◆ TEXT EXCERPT ◆
This unit is exactly the same as the local share listed on the JSE and the only reason why the fund bought the ADR and not the local unit was due to the fact that cash resources were available offshore and not in South Africa, where all of the cash was invested in undervalued equities. Whilst we hold the view that Sasol is no longer cheap, we also believe that, at the current share price, the market is ascribing very little value to Sasol's GTL (Gas-to-Liquid) business. In addition, in line with our investment philosophy which is both conservative and of a very long-term duration, we have valued Sasol using a conservative, long-term oil price of around US$30 which is well below the current oil price of almost US$50. Every day, week and year that passes with an oil price above US$30 adds incrementally to this conservative valuation of Sasol and further strengthens our investment case.
On the international side, the fund made small new investments in SABMiller (1.6% of total fund), General Motors (0.7% of total fund), DirecTV Group (0.7% of total fund) and Barclays (0.7% of total fund). A buying opportunity arose in SABMiller as a result of the general decline in global markets as well as a negative trading statement by Coors (a competitor to SAB's Miller brand in the US). It was our view that this short-term news flow had no impact on our long-term assessment of SABMiller's business value and the resultant widening gap between SABMiller's share price (at 795 pence when we bought the share) and our estimation of its business value (of over 1000 pence a share), presented a buying opportunity. The opportunity to purchase General Motors' shares at a very attractive price arose as a result of classic textbook investor fear and greed (in this case fear), arguably exacerbated by hedge fund shorting. At the lows of US$26.50 when the fund made its investment (share price now US$34.50 partly as a result of a bid by Kirk Kerkorian to buy an additional 5% of the company), the market was pricing in a reasonably high probability of bankruptcy of the entire group. What investors appear to forget, or overlook, is that General Motors not only has a struggling US business, they also have a successful and very profitable international business, which alone is worth far north of US$26.50. DirecTV is a US Pay-TV operator that is starting to generate significant free cash flow after years of investment and resultant losses. Barclays is a share that we got to know quite well as a result of the bid for Absa and that is very attractively valued in our view, on a P/E of below 9 and a dividend yield of 4%.

◆ ASSIGNED TASK ◆
From the text on the fund's investments, list the four companies in which the fund made small new investments on the international side, giving the percentage of the total fund for each.

◆ DATA SECTION ◆
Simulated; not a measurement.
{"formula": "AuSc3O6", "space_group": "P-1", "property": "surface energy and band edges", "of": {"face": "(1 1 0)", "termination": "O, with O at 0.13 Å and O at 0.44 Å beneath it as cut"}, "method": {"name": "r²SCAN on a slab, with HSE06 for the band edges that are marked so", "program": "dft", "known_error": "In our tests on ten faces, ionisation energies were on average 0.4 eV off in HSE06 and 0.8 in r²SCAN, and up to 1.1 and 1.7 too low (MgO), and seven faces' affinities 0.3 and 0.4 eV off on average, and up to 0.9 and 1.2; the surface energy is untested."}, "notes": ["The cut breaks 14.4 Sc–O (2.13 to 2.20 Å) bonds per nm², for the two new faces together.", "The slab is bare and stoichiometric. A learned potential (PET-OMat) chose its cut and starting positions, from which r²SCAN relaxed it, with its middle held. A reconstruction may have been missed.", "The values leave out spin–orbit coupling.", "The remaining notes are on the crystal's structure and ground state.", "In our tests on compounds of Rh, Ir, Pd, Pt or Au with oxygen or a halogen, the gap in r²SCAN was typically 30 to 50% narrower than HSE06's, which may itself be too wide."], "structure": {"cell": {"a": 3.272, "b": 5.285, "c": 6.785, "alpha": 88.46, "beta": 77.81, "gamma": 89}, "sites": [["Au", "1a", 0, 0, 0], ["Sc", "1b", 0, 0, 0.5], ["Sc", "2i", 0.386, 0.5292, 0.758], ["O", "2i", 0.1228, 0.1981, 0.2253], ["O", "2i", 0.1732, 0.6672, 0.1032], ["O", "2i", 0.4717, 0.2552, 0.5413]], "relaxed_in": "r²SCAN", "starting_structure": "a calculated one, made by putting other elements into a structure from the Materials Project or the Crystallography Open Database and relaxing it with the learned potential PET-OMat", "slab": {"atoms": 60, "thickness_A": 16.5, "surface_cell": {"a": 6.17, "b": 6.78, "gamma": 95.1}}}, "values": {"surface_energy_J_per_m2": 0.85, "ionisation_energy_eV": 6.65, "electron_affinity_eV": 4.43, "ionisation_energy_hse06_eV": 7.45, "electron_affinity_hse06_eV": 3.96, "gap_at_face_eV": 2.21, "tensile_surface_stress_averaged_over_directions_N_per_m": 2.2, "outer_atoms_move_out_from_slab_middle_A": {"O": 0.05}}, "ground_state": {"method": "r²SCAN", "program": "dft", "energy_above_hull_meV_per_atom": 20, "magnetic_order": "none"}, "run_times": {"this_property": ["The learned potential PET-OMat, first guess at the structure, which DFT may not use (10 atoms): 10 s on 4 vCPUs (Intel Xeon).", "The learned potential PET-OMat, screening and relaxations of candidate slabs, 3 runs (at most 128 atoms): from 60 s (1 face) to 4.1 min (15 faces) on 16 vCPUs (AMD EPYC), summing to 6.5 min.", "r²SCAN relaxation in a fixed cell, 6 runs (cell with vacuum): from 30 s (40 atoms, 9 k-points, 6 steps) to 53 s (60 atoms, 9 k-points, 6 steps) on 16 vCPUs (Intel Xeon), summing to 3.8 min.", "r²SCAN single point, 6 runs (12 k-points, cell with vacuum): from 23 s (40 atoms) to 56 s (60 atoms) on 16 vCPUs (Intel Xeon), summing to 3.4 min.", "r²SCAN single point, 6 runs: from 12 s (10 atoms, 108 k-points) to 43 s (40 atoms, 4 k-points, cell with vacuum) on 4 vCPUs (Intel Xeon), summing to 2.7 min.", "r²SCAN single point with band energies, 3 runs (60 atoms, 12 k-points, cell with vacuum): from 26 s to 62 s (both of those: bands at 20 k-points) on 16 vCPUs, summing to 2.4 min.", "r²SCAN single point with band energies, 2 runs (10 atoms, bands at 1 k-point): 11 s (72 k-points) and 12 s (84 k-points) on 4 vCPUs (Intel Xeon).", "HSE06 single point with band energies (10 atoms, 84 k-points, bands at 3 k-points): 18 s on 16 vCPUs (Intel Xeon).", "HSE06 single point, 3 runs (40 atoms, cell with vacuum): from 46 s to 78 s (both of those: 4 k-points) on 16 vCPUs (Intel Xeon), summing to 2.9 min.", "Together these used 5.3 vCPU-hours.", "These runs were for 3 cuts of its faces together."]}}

◆ RESULT FOR THIS EXERCISE ◆
- SABMiller: 1.6%
- General Motors: 0.7%
- DirecTV Group: 0.7%
- Barclays: 0.7%